The Pythagorean theorem states that \(a^2 + b^2 = c^2\), where \(c\) is the hypotenuse. Substituting:

\(9^2 + 12^2 = 81 + 144 = 225\)

\(c = \sqrt{225} = 15\)

This is a 3-4-5 Pythagorean triple scaled by 3. Choice B adds the legs directly instead of squaring them first. Choice C subtracts the squares (\(\sqrt{144 – 81} = \sqrt{63}\)) rather than adding them. Choice D takes the square root of the sum of the legs rather than their squares.

In a 45-45-90 triangle, the hypotenuse is always \(\sqrt{2}\) times the length of either leg:

\(\text{hypotenuse} = 6\sqrt{2}\)

Choice B uses the 30-60-90 ratio (\(\sqrt{3}\)) instead of the 45-45-90 ratio (\(\sqrt{2}\)). Choice C doubles the leg length, which would only be correct in a 30-60-90 triangle where the hypotenuse is twice the shorter leg. Choice D halves the leg before multiplying by \(\sqrt{2}\), reversing the correct operation.

++++

## Exercise brief
Drawing on the text about right triangles, explain in one or two sentences why doubling the leg length does not give the hypotenuse of a 45-45-90 triangle.

## Recorded data
++++

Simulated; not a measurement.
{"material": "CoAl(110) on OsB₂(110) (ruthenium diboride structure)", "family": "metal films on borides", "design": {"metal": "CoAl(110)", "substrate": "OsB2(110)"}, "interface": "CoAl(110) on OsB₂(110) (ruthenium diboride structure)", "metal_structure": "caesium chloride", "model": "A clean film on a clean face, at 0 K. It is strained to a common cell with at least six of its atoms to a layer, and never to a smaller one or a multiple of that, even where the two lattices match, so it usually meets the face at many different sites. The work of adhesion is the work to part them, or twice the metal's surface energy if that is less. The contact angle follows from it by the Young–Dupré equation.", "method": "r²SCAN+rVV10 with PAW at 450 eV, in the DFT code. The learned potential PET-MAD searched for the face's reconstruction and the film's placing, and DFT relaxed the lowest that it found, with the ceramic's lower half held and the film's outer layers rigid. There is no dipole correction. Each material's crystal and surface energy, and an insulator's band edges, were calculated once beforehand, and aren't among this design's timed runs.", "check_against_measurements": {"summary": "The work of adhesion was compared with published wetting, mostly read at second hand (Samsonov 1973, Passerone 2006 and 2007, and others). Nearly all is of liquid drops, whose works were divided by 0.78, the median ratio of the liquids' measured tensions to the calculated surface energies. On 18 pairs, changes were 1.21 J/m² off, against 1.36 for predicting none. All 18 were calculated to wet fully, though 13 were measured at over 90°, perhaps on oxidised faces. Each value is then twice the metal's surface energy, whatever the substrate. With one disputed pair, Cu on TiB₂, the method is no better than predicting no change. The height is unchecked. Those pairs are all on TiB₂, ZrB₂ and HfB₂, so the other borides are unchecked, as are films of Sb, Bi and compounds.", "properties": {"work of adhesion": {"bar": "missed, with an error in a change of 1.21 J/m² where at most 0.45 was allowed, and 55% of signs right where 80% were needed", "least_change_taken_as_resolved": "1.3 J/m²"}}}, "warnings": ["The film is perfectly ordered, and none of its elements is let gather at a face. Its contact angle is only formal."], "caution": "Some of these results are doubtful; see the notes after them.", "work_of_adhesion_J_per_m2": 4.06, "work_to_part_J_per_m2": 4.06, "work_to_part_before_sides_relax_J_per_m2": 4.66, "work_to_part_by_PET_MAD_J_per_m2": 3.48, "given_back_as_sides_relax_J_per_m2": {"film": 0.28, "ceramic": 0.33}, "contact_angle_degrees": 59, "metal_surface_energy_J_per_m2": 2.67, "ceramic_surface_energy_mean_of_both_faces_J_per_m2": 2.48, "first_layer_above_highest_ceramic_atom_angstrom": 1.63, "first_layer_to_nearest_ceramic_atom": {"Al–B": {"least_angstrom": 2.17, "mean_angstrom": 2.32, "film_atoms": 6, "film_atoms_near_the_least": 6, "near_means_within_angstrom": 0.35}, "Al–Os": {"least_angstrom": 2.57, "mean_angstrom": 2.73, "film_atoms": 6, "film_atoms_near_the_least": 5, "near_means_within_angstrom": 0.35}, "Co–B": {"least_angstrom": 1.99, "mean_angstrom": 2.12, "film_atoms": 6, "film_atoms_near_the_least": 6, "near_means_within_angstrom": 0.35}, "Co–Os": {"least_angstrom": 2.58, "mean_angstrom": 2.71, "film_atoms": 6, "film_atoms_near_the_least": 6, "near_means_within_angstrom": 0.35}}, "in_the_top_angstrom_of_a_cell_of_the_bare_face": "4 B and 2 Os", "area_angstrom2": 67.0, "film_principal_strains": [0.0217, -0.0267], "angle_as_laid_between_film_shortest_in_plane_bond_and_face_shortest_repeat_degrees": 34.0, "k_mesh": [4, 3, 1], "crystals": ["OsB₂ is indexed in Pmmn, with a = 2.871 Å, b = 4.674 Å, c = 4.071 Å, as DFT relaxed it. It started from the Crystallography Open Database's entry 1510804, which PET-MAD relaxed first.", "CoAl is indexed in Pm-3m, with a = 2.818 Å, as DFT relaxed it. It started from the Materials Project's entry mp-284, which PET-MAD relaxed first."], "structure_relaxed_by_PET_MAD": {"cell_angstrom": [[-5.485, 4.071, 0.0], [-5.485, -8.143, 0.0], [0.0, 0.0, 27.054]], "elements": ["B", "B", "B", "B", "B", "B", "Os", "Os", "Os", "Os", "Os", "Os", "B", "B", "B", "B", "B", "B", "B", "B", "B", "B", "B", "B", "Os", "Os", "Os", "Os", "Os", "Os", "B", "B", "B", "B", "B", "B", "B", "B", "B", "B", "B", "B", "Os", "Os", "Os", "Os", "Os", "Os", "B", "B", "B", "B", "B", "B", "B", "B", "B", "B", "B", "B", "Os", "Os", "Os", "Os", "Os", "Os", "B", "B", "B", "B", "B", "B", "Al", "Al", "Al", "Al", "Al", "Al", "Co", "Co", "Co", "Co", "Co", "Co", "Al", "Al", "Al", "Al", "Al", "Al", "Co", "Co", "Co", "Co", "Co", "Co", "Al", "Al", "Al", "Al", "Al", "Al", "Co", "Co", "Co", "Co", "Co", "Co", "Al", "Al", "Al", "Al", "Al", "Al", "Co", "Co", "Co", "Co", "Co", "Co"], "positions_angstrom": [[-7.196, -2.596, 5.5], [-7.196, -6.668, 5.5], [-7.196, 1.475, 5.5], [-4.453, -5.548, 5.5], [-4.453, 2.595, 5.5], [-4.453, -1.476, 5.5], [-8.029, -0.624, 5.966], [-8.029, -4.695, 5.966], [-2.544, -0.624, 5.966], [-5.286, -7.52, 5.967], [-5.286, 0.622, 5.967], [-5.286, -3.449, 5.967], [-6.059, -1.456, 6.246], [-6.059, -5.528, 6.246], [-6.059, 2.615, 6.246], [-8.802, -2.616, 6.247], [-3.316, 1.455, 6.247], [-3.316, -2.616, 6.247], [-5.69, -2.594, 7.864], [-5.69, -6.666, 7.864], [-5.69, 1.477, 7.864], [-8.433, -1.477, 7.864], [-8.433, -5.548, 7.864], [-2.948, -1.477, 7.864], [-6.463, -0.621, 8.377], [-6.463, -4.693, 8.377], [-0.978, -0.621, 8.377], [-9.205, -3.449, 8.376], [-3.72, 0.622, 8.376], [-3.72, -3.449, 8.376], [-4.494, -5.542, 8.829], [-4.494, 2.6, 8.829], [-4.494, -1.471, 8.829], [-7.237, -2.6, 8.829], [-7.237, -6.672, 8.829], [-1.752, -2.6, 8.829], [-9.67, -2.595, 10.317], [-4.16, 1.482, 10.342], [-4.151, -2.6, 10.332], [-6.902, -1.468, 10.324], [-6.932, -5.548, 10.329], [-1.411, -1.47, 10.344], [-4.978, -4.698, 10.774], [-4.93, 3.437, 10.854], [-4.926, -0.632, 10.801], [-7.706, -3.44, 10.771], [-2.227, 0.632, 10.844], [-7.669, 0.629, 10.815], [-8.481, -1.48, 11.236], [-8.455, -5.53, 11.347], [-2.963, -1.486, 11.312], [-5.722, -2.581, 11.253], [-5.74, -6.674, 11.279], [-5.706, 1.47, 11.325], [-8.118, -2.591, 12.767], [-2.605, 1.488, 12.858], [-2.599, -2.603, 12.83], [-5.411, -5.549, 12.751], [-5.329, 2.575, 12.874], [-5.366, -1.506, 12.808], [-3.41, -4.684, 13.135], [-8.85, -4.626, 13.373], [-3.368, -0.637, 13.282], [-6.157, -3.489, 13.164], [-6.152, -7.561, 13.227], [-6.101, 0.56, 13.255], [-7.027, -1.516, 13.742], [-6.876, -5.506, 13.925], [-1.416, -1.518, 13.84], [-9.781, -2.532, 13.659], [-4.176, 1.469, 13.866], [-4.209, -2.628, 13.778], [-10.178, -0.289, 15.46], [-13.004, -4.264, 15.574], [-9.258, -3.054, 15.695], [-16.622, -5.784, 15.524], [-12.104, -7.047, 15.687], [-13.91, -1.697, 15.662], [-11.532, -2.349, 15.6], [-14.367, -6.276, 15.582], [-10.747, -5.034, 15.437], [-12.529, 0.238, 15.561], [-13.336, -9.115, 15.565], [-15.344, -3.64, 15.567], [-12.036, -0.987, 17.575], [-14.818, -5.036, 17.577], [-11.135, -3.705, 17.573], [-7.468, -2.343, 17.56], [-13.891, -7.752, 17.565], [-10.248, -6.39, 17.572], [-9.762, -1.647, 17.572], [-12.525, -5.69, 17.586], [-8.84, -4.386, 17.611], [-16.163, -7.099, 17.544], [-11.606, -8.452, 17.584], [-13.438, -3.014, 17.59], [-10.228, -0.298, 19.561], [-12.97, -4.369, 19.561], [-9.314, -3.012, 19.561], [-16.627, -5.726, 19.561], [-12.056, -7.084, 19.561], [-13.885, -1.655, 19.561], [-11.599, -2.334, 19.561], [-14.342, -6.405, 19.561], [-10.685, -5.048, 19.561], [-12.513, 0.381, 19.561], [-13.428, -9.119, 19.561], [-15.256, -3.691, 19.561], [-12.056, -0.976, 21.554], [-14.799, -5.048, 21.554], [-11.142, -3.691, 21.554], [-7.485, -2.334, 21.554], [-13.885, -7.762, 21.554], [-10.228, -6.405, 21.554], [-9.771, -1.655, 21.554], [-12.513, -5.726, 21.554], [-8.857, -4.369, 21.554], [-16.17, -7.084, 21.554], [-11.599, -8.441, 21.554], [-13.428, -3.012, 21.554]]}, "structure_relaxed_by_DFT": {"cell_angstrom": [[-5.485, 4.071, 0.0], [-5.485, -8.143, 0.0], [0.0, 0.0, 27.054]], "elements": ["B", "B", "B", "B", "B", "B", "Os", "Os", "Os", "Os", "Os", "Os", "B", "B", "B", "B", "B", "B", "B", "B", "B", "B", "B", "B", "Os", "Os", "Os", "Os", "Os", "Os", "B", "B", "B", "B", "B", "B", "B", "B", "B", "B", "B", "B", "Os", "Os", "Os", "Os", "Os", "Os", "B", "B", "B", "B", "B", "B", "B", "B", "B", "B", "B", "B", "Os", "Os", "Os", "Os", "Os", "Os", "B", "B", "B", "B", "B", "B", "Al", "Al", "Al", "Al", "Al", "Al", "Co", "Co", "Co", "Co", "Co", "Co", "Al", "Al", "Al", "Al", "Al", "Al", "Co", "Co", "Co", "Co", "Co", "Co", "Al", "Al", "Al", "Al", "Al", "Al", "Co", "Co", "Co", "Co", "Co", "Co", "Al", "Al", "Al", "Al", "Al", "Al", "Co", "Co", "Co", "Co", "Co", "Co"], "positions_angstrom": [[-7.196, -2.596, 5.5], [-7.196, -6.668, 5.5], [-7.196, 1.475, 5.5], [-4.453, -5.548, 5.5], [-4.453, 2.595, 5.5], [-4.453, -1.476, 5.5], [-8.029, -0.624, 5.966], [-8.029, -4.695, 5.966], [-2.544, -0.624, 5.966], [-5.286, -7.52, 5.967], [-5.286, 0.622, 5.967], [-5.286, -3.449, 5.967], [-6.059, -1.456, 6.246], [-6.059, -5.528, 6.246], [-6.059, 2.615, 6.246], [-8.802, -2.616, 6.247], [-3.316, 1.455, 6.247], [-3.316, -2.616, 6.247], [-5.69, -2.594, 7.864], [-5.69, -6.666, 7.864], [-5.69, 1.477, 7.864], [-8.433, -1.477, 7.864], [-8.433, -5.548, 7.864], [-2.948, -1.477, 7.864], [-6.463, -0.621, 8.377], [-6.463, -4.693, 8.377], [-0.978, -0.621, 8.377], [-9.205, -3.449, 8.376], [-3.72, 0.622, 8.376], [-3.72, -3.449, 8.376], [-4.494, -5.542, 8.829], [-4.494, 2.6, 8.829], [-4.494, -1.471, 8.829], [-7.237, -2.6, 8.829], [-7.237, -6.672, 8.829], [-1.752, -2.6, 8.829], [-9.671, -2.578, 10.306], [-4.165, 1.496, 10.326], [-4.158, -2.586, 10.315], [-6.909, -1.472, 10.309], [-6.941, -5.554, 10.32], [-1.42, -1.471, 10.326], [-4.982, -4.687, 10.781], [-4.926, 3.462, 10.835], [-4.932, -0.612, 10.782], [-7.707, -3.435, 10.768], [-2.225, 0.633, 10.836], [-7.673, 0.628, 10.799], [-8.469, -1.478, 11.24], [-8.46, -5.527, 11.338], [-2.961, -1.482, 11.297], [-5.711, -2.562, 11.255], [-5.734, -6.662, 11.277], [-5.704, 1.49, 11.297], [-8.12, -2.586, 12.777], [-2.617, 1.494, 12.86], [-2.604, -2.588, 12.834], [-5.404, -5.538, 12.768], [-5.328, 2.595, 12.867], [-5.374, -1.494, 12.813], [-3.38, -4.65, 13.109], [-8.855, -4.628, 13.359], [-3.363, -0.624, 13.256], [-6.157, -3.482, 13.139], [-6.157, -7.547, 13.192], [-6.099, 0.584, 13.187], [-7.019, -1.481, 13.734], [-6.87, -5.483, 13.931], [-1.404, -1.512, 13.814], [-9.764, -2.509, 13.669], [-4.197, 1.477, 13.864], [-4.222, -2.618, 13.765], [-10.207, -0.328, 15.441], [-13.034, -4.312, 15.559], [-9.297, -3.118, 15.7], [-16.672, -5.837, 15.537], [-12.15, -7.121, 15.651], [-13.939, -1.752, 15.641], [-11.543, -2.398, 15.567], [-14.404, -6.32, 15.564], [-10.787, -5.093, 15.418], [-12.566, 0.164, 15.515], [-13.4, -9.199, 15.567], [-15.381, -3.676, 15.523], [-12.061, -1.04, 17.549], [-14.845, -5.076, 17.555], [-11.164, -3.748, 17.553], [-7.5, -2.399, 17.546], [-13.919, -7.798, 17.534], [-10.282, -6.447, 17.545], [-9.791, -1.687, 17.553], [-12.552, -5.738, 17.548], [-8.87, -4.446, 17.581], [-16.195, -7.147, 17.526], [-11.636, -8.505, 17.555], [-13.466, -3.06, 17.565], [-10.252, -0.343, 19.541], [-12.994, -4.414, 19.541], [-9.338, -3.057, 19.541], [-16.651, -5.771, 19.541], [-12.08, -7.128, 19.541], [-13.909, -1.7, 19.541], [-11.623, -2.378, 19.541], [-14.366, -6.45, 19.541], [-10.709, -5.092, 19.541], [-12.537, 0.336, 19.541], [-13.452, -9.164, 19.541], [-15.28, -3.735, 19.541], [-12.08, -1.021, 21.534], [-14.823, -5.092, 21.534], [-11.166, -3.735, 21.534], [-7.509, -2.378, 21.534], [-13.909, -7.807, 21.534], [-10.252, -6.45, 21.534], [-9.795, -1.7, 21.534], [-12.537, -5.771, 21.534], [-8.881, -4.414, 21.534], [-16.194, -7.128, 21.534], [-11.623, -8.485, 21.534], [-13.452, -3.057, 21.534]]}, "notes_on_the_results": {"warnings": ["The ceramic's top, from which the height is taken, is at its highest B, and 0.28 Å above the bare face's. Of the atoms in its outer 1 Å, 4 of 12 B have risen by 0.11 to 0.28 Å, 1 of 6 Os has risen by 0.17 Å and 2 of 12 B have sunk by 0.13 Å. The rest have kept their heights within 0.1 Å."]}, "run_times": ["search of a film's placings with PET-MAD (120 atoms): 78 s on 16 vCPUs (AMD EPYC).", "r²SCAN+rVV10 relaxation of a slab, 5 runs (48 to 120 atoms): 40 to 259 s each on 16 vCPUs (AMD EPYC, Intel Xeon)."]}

++++

## Response to the task
In a 45-45-90 triangle, the hypotenuse is always \(\sqrt{2}\) times the length of either leg. Doubling would only be correct in a 30-60-90 triangle, where the hypotenuse is twice the shorter leg.